Parsers

The first step of working with Parsers is to implement all the parsers you need based on one of three provided base classes: PDFBaseParser, EmailBaseParser and FileBaseParser.

The second step is to create an instance of ParserHandler, which automatically loads all the parsers based on provided input arguments.

And finally, to parse our input data, we can call parse() method, which will select the correct parser and parse the input data based on provided Parsing Strategy. See parameter parse_strategy in ParserHandler.

class aiviro.modules.parser.PDFBaseParser(supplier_name: str | None = None)

Base class to inherit from for creating PDF Parser.

Example:

>>> import aiviro
>>> from typing import Any
>>> from dataclasses import dataclass
>>> from aiviro.modules.pdf import PDFRobot
>>> from aiviro.modules.parser import PDFBaseParser, ParserInvalidCheck
>>>
>>> @dataclass
... class DataOut:
...     something: int
...
>>> class SupplierParser(PDFBaseParser[DataOut]):
...     def __init__(self):
...         super().__init__("supplier name")
...
...     def parse(self, r: PDFRobot) -> DataOut:
...         if not r.get(aiviro.And(
...             aiviro.Text("Invoice"),
...             aiviro.Text("Supplier Name")
...         )):
...             raise ParserInvalidCheck
...
...         # additional code
...         return DataOut(42)

classmethod enabled() → bool: Check if the parser is enabled and can be used. By default, the parser is enabled.

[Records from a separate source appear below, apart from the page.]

## clean silicon (001) 2×1 surface under an equibiaxial in-plane strain of +3.0%, reaction PH3(g) → PH2* + H* (dissociative adsorption) at the two atoms of one dimer (bare Si and bare Si), 2.51 nm² slab cell
r2SCAN+rVV10 results
P-Si distance at the transition state (a bond that the reaction forms): 2.28 Å
H-Si distance at the transition state (a bond that the reaction forms): 2.07 Å
P-H distance at the transition state (a bond that the reaction breaks): 1.56 Å
lower bound on the transition state's imaginary frequency: 906 cm-1

## oxygen in-diffusion at Rh(110), 1.6 × 10¹⁴ O atoms/cm², from the preferred adsorption site to the preferred site up to 2.15 Å below the surface
BEEF-vdW on rescaled rev-vdW-DF2 geometries results
overall barrier (without zero-point energy): 3.51 eV

## clean (100)-oriented TiN surface, reaction InMe3 → C3H8In* + H* (by C-H scission, on the surface's metal atoms; InMe3 = trimethylindium), lateral cell area: 1.16 nm²
r2SCAN+rVV10 results
C-H distance at the transition state (a bond that the reaction breaks): 1.72 Å
lower bound on the transition state's imaginary frequency: 811 cm-1

## dangling bond of N3≡Ga• type near the SiO₂ interface with both polar faces of GaN, 0.7 Å into the GaN from interface 1, the Ga face, (0001), of GaN against SiO2, total charge 0, reaction: Ga-H + H2O → Ga-OH + H2
r2SCAN+rVV10 results
remark: one path at one site in one model; an end point may not be fully relaxed; more than one step, with one saddle converged; not checked against measurements
forward barrier: 2.63 eV

## gas-phase dissociative electron attachment e⁻ + SnHEt2 → SnEt2⁻ + H
B2GP-PLYP-D3(BJ)//ωB97X-D3(BJ) results
remark: not checked against measurements
thermochemical threshold energy at 0 K: 1.08 eV

## PF₃⁻ + Mo(CO) fragmentation channel of gas-phase Mo(CO)(PF₃)⁻
ωB97M-V//ωB97X-D3(BJ) results
remark: not checked against measurements
dissociation energy at 0 K: 3.18 eV

## PtAl2 (space group Fm-3m), interstitial Pt
r2SCAN + transition-state theory with r2SCAN vibrations results
remark: this method missed its lab check on diffusion in compounds
log10 of the defect's own diffusion coefficient in cm²/s at 300 °C: -23.9

## hafnium nitride HfN (space group No. 225), Mo randomly substituted for Hf, c = 2.9/100 per lattice site, or 6% relative to Hf sites only
r2SCAN on PBEsol geometries results
density of states at the Fermi level: 0.28 states/(eV atom)

## β-Si₃N₄(0001), surface coverage 6.0 NH₂ nm⁻² and 6.0 NH nm⁻², reaction Hf-N-H* + Si2Cl6 → Hf-N-Si(SiCl3)Cl2* + HCl (next cycle's ligand exchange; following N-H* + HfCl4 → N-HfCl3* + HCl and then N-HfCl3* + NH3 → N-HfCl2(NH2)* + HCl and then N-HfCl2(NH2)* + NH3 → N-HfCl(NH2)2* + HCl and then N-HfCl(NH2)2* + NH3 → N-Hf(NH2)3* + HCl; the grafted Hf is bonded to one N and two NH2 of the surface; SiCl3 = trichlorosilyl), 1.50 nm² slab cell
ωB97M-V//r2SCAN+rVV10 results
remark: not checked against measurements
adsorption energy before reaction (negative if bound): -1.93 eV
reaction energy (from the separated reactants to the separated products): -0.73 eV
reaction energy (from the separated reactants to the separated products, at the best site found): -1.36 eV

## sublimation 1/3 Cu3(C5HF6N2)3(s) → CuC5F6HN2(g) (C5HF6N2 has SMILES FC(F)(F)c1cc(C(F)(F)F)[n-]n1), molecular solid, space group: P1̄, formula units per primitive cell: 2
rev-vdW-DF2 results
remark: this method missed its lab check on differences between like compounds; this functional's sublimation energies depend on the pseudopotentials
static sublimation energy (no vibrations): 302.2 kJ/mol
sublimation enthalpy at 298 K: 293.8 kJ/mol

## gaseous SiH3(SH), name: (sulfanyl)silane
ωB97M-V//ωB97X-D3(BJ) results
remark: the ion is at best metastable
Si 3p share of the extra electron's orbital in the relaxed anion: 46 %
S 3p share of the extra electron's orbital in the relaxed anion: 25 %
Si 3s share of the extra electron's orbital in the relaxed anion: 14 %
H 1s share of the extra electron's orbital in the relaxed anion: 10 %
root-mean-square radius of the extra electron's orbital in the relaxed anion: 2.3 Å

## first intermediate in the cleavage of the Si–O bond of the SiO₂ cluster model Si(OSiH₃)₃-OSiH₃ by H₃PO₄ in aqueous solution, 3 further explicit waters, etchant at 1 mol/L, associative path; at this point: adduct
B3LYP-D4/C-PCM results
Si-O distance (bond to the leaving group): 1.693 Å

## the gas-phase dissociation FeCpCl(CO)2⁺ → FeCpCl(CO)⁺ + CO
ωB97M-V//ωB97X-D3(BJ) results
remark: not checked against measurements
dissociation energy at 0 K: 0.79 eV

## a free-standing (110) film of 6 cation layers cut from tetragonal (P42/nmc) HfO2, indexed on a 3.6 × 3.6 × 5.2 Å cell, bare, held to its symmetry
PBEsol on r2SCAN+rVV10 geometries results
remark: not checked against measurements
energy of the crystal that it was cut from relative to the bulk monoclinic (P21/c) phase: 134.8 meV per cation

## amorphous mixed oxide of indium, gallium and zinc in the atomic proportions 1:3:6, Ga atom (neighbours O at 1.81, 1.84 and 1.85 Å; H at 1.73 Å; nearest metal Zn at 2.95 Å; 1.73 Å from the defect) at an O vacancy holding two H (charge +2; as one H on metal and a hydroxyl; the missing O was bonded to 1 In, 1 Ga and 2 Zn; nearest metals Ga at 1.9 Å, Zn at 2.0 Å, Zn at 2.2 Å, In at 3.1 Å and Ga at 3.5 Å)
r2SCAN results
remark: such values missed their lab check; a learned potential made the glass
quadrupole coupling C_Q of ⁷¹Ga: 26.6 MHz
field-gradient asymmetry η: 0.18

## sodium platinum boride NaPt₃B (space group No. 191), after r2SCAN structural relaxation
r2SCAN results
product ρλ of resistivity and mean free path (constant mean free path, along a): 13.9 ×10⁻¹⁶ Ω m²
product ρλ of resistivity and mean free path (constant mean free path, along c): 12.4 ×10⁻¹⁶ Ω m²
product ρλ of resistivity and mean free path (constant mean free path, from the conductivity's mean over directions): 13.4 ×10⁻¹⁶ Ω m²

classmethod priority() → int: Priority for selecting the parser. The higher the value, the higher the priority. By default, the priority is 0.

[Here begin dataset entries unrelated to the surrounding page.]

{"compound": "BiS4Sb3Te2", "space_group": "Cm, No. 8", "system": "+1% strain applied along the [010] axis", "method": "r2SCAN+D3(BJ)", "cell volume per atom [Å3/atom]": 28}
{"compound": "In2GaAl3P6", "space_group": "C222", "method": "DFT-PBEsol", "cell volume per atom [Å3/atom]": 22}
{"compound": "ordered Si0.5Ge0.5", "space_group": "P3m1, No. 156", "system": "at p = 1.5 GPa", "method": "PET-OMAD-S (machine-learned potential)", "cell volume per atom [Å3/atom]": 21}
{"compound": "NiAs-type barium oxide", "space_group": "P63/mmc, No. 194", "method": "DFT-PBEsol", "cell volume per atom [Å3/atom]": 20}
{"compound": "lead mercury tin sulfide PbHgSnS3", "space_group": "P3m1, No. 156", "method": "vdW-DF2", "cell volume per atom [Å3/atom]": 27}
{"compound": "Ge2SSe3Sn2", "space_group": "R3m, No. 160", "method": "DFT-HSE06", "cell volume per atom [Å3/atom]": 25}
{"compound": "Zn5Se4Te", "space_group": "I-4m2", "method": "HSEsol", "cell volume per atom [Å3/atom]": 23}
{"compound": "niobium pentoxide", "space_group": "C2/m, No. 12", "system": "+3% strain applied along the [001] axis", "expt.": "unstrained Nb2O5 (C2/m): volume 14.64 Å³/atom (diffraction)", "method": "r2SCAN+D3(BJ)", "cell volume per atom [Å3/atom]": 17}
{"compound": "PdAl2 intermetallic", "space_group": "Fm-3m, No. 225", "method": "vdW-DF3-opt1", "cell volume per atom [Å3/atom]": 17}
{"compound": "ordered Al0.25Ga0.75Se2", "space_group": "P1, No. 1", "method": "r2SCAN+D3(BJ)", "cell volume per atom [Å3/atom]": 26}
{"compound": "MgY4Se7", "space_group": "Cm", "method": "DFT-r2SCAN", "cell volume per atom [Å3/atom]": 25}
{"compound": "Cu4KNb2S8Tl", "space_group": "Pm, No. 6", "system": "-1% equibiaxial strain in (100)", "method": "MACE-MPA-0 (machine-learned potential)", "cell volume per atom [Å3/atom]": 24}
{"compound": "calcium mercury fluoride CaHgF4", "space_group": "P4/mmm, No. 123", "method": "DFT-PBEsol", "cell volume per atom [Å3/atom]": 14}
{"compound": "niobium digermanide", "space_group": "I4/mmm, No. 139", "method": "DFT-PBEsol", "cell volume per atom [Å3/atom]": 16}
{"compound": "magnesium scandium boride MgSc2B6", "space_group": "P6/mmm, No. 191", "method": "DFT-r2SCAN", "cell volume per atom [Å3/atom]": 10}
{"compound": "Ni2PtAg3Bi6 intermetallic", "space_group": "R-3, No. 148", "system": "+1% equibiaxial strain in (0001)", "method": "PET-OMAD-S (machine-learned potential)", "cell volume per atom [Å3/atom]": 23}
{"compound": "lead zinc telluride Pb3Zn2Te5", "space_group": "I-4m2, No. 119", "method": "PET-OMat-S (machine-learned potential)", "cell volume per atom [Å3/atom]": 40}
{"compound": "rubidium mercury fluoride RbHgF", "space_group": "P4/nmm, No. 129", "method": "SCAN", "cell volume per atom [Å3/atom]": 26}
{"compound": "AsB2N", "space_group": "P-4m2, No. 115", "system": "at p = 8 GPa", "method": "r2SCAN+D4", "cell volume per atom [Å3/atom]": 9}
{"compound": "Ta2Ag intermetallic", "space_group": "P4/nmm, No. 129", "method": "DFT-HSE06", "cell volume per atom [Å3/atom]": 18}
{"compound": "Be3SeTe4Zn2", "space_group": "R3m, No. 160", "method": "DFT-r2SCAN", "cell volume per atom [Å3/atom]": 24}
{"compound": "ordered Mg0.4Cd0.6O", "space_group": "Imm2, No. 44", "method": "DFT-r2SCAN", "cell volume per atom [Å3/atom]": 14}
{"compound": "lanthanum titanium oxide LaTiO", "space_group": "P4/nmm, No. 129", "method": "DFT-PBEsol", "cell volume per atom [Å3/atom]": 17}
{"compound": "CdI2-type silicon disulfide", "space_group": "P-3m1, No. 164", "expt.": "SiS2 (I-42d): volume 21.34 Å³/atom (diffraction)", "method": "DFT (LDA)", "cell volume per atom [Å3/atom]": 17}
{"compound": "LiZrPdGa intermetallic", "space_group": "F-43m, No. 216", "method": "DFT-r2SCAN", "cell volume per atom [Å3/atom]": 16}
{"compound": "B1 aluminum nitride", "system": "-0.8% strain applied along the [111] axis", "expt.": "unstrained AlN (P63mc): volume 10.43 Å³/atom (diffraction)", "method": "PET-OMAD-S (machine-learned potential)", "cell volume per atom [Å3/atom]": 8}
{"compound": "ZrCo2Sn intermetallic", "space_group": "I4/mmm, No. 139", "expt.": "ZrCo2Sn (Fm-3m): volume 15.13 Å³/atom (diffraction)", "method": "HISS", "cell volume per atom [Å3/atom]": 16}
{"compound": "WPt2Cu", "space_group": "P4/mmm", "system": "+1.5% biaxial strain in the (100) plane", "method": "TM", "cell volume per atom [Å3/atom]": 14}
{"compound": "Ru2Co intermetallic", "space_group": "P-62m, No. 189", "method": "DFT-r2SCAN", "cell volume per atom [Å3/atom]": 12}
{"compound": "MgYPd4", "space_group": "F-43m", "method": "DFT-r2SCAN", "cell volume per atom [Å3/atom]": 18}
{"compound": "Pt2CuAl", "space_group": "P4/mmm", "method": "DFT (LDA)", "cell volume per atom [Å3/atom]": 13}
{"compound": "Ta4Au intermetallic", "space_group": "I4/m, No. 87", "system": "+2% equibiaxial strain in (110)", "method": "HISS", "cell volume per atom [Å3/atom]": 18}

class aiviro.modules.parser.EmailBaseParser(supplier_name: str | None = None)

Base class to inherit from for creating Email Parser.

Example:

>>> import aiviro
>>> from typing import Any
>>> from aiviro.modules.email import IMAPMessage
>>> from aiviro.modules.parser import EmailBaseParser, ParserInvalidCheck
>>>
>>> class SupplierParser(EmailBaseParser[str]):
...     def __init__(self):
...         super().__init__("supplier name")
...
...     def parse(self, email: IMAPMessage) -> str:
...         if email.subject.find("Supplier name") == -1:
...             raise ParserInvalidCheck
...
...         # additional code
...         return email.subject

classmethod enabled() → bool: Check if the parser is enabled and can be used. By default, the parser is enabled.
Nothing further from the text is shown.